■ **WHAT YOU SHOULD DO**: Please output the entries below exactly as they are.

Stored data:
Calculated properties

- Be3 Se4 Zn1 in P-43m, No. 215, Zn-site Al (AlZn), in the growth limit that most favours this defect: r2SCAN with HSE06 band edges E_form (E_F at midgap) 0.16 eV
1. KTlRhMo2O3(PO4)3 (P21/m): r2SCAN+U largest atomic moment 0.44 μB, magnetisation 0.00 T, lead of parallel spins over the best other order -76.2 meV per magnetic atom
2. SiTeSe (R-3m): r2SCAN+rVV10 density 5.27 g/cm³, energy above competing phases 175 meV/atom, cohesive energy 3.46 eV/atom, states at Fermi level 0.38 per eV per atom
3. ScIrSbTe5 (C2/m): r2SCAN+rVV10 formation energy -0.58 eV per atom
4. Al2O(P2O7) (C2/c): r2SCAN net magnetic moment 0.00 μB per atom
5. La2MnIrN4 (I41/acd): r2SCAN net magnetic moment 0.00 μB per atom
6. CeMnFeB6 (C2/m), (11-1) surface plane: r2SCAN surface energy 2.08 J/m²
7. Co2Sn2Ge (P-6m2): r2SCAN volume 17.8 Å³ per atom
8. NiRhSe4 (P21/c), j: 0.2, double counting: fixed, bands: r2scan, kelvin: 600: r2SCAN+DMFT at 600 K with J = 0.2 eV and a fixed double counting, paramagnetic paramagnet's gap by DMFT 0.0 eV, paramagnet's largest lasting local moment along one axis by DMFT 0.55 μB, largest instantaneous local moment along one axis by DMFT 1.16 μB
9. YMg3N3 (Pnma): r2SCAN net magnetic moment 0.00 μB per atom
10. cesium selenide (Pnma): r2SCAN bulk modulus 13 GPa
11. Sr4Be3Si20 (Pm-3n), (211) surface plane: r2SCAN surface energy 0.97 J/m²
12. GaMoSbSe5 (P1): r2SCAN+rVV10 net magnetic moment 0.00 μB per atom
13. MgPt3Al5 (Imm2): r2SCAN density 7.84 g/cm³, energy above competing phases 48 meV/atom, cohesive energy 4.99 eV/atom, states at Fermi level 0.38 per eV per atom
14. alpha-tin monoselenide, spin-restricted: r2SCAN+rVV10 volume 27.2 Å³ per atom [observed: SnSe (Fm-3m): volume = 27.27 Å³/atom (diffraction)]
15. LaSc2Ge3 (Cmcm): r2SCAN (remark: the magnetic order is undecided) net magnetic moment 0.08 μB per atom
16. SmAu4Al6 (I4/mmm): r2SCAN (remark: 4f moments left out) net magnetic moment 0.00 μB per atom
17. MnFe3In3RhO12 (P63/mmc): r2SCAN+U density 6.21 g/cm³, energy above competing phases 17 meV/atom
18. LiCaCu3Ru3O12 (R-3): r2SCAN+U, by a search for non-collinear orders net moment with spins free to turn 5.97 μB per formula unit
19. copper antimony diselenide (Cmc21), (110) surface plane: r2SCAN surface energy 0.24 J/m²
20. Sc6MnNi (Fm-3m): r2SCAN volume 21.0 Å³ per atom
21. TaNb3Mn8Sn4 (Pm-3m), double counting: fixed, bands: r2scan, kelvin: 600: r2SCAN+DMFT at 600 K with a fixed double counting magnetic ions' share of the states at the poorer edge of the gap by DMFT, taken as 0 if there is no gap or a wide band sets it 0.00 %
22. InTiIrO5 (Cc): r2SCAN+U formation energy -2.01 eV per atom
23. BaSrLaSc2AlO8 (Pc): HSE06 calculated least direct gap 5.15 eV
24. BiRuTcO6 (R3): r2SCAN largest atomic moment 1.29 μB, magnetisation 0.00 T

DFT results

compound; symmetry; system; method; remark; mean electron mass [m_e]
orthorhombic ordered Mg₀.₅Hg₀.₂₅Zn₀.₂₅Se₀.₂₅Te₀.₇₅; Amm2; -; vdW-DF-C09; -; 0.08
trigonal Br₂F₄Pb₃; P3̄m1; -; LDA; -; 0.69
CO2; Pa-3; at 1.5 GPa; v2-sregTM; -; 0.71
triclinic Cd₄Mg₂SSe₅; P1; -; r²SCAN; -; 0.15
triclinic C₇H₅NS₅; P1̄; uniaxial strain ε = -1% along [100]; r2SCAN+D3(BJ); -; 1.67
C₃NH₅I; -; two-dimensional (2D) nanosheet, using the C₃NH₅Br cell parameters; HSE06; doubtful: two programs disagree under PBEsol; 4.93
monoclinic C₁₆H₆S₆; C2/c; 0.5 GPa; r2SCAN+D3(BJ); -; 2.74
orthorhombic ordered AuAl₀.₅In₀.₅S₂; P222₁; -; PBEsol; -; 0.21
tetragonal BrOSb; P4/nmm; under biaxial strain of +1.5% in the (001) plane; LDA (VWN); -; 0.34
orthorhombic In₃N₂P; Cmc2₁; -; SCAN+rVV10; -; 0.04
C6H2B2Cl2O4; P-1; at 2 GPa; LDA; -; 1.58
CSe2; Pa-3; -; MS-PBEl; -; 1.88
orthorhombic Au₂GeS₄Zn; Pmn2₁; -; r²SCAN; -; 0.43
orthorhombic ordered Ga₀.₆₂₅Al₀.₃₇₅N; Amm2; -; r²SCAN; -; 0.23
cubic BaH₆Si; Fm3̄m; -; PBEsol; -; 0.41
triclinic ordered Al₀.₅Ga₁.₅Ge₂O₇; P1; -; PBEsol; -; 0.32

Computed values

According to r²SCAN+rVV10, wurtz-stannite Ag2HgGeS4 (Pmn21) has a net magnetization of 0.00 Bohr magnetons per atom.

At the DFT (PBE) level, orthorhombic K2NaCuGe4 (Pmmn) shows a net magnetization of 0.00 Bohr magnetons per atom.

■ **FINAL ANSWER**:
Calculated properties

- Be3 Se4 Zn1 in P-43m, No. 215, Zn-site Al (AlZn), in the growth limit that most favours this defect: r2SCAN with HSE06 band edges E_form (E_F at midgap) 0.16 eV
1. KTlRhMo2O3(PO4)3 (P21/m): r2SCAN+U largest atomic moment 0.44 μB, magnetisation 0.00 T, lead of parallel spins over the best other order -76.2 meV per magnetic atom
2. SiTeSe (R-3m): r2SCAN+rVV10 density 5.27 g/cm³, energy above competing phases 175 meV/atom, cohesive energy 3.46 eV/atom, states at Fermi level 0.38 per eV per atom
3. ScIrSbTe5 (C2/m): r2SCAN+rVV10 formation energy -0.58 eV per atom
4. Al2O(P2O7) (C2/c): r2SCAN net magnetic moment 0.00 μB per atom
5. La2MnIrN4 (I41/acd): r2SCAN net magnetic moment 0.00 μB per atom
6. CeMnFeB6 (C2/m), (11-1) surface plane: r2SCAN surface energy 2.08 J/m²
7. Co2Sn2Ge (P-6m2): r2SCAN volume 17.8 Å³ per atom
8. NiRhSe4 (P21/c), j: 0.2, double counting: fixed, bands: r2scan, kelvin: 600: r2SCAN+DMFT at 600 K with J = 0.2 eV and a fixed double counting, paramagnetic paramagnet's gap by DMFT 0.0 eV, paramagnet's largest lasting local moment along one axis by DMFT 0.55 μB, largest instantaneous local moment along one axis by DMFT 1.16 μB
9. YMg3N3 (Pnma): r2SCAN net magnetic moment 0.00 μB per atom
10. cesium selenide (Pnma): r2SCAN bulk modulus 13 GPa
11. Sr4Be3Si20 (Pm-3n), (211) surface plane: r2SCAN surface energy 0.97 J/m²
12. GaMoSbSe5 (P1): r2SCAN+rVV10 net magnetic moment 0.00 μB per atom
13. MgPt3Al5 (Imm2): r2SCAN density 7.84 g/cm³, energy above competing phases 48 meV/atom, cohesive energy 4.99 eV/atom, states at Fermi level 0.38 per eV per atom
14. alpha-tin monoselenide, spin-restricted: r2SCAN+rVV10 volume 27.2 Å³ per atom [observed: SnSe (Fm-3m): volume = 27.27 Å³/atom (diffraction)]
15. LaSc2Ge3 (Cmcm): r2SCAN (remark: the magnetic order is undecided) net magnetic moment 0.08 μB per atom
16. SmAu4Al6 (I4/mmm): r2SCAN (remark: 4f moments left out) net magnetic moment 0.00 μB per atom
17. MnFe3In3RhO12 (P63/mmc): r2SCAN+U density 6.21 g/cm³, energy above competing phases 17 meV/atom
18. LiCaCu3Ru3O12 (R-3): r2SCAN+U, by a search for non-collinear orders net moment with spins free to turn 5.97 μB per formula unit
19. copper antimony diselenide (Cmc21), (110) surface plane: r2SCAN surface energy 0.24 J/m²
20. Sc6MnNi (Fm-3m): r2SCAN volume 21.0 Å³ per atom
21. TaNb3Mn8Sn4 (Pm-3m), double counting: fixed, bands: r2scan, kelvin: 600: r2SCAN+DMFT at 600 K with a fixed double counting magnetic ions' share of the states at the poorer edge of the gap by DMFT, taken as 0 if there is no gap or a wide band sets it 0.00 %
22. InTiIrO5 (Cc): r2SCAN+U formation energy -2.01 eV per atom
23. BaSrLaSc2AlO8 (Pc): HSE06 calculated least direct gap 5.15 eV
24. BiRuTcO6 (R3): r2SCAN largest atomic moment 1.29 μB, magnetisation 0.00 T

DFT results

compound; symmetry; system; method; remark; mean electron mass [m_e]
orthorhombic ordered Mg₀.₅Hg₀.₂₅Zn₀.₂₅Se₀.₂₅Te₀.₇₅; Amm2; -; vdW-DF-C09; -; 0.08
trigonal Br₂F₄Pb₃; P3̄m1; -; LDA; -; 0.69
CO2; Pa-3; at 1.5 GPa; v2-sregTM; -; 0.71
triclinic Cd₄Mg₂SSe₅; P1; -; r²SCAN; -; 0.15
triclinic C₇H₅NS₅; P1̄; uniaxial strain ε = -1% along [100]; r2SCAN+D3(BJ); -; 1.67
C₃NH₅I; -; two-dimensional (2D) nanosheet, using the C₃NH₅Br cell parameters; HSE06; doubtful: two programs disagree under PBEsol; 4.93
monoclinic C₁₆H₆S₆; C2/c; 0.5 GPa; r2SCAN+D3(BJ); -; 2.74
orthorhombic ordered AuAl₀.₅In₀.₅S₂; P222₁; -; PBEsol; -; 0.21
tetragonal BrOSb; P4/nmm; under biaxial strain of +1.5% in the (001) plane; LDA (VWN); -; 0.34
orthorhombic In₃N₂P; Cmc2₁; -; SCAN+rVV10; -; 0.04
C6H2B2Cl2O4; P-1; at 2 GPa; LDA; -; 1.58
CSe2; Pa-3; -; MS-PBEl; -; 1.88
orthorhombic Au₂GeS₄Zn; Pmn2₁; -; r²SCAN; -; 0.43
orthorhombic ordered Ga₀.₆₂₅Al₀.₃₇₅N; Amm2; -; r²SCAN; -; 0.23
cubic BaH₆Si; Fm3̄m; -; PBEsol; -; 0.41
triclinic ordered Al₀.₅Ga₁.₅Ge₂O₇; P1; -; PBEsol; -; 0.32

Computed values

According to r²SCAN+rVV10, wurtz-stannite Ag2HgGeS4 (Pmn21) has a net magnetization of 0.00 Bohr magnetons per atom.

At the DFT (PBE) level, orthorhombic K2NaCuGe4 (Pmmn) shows a net magnetization of 0.00 Bohr magnetons per atom.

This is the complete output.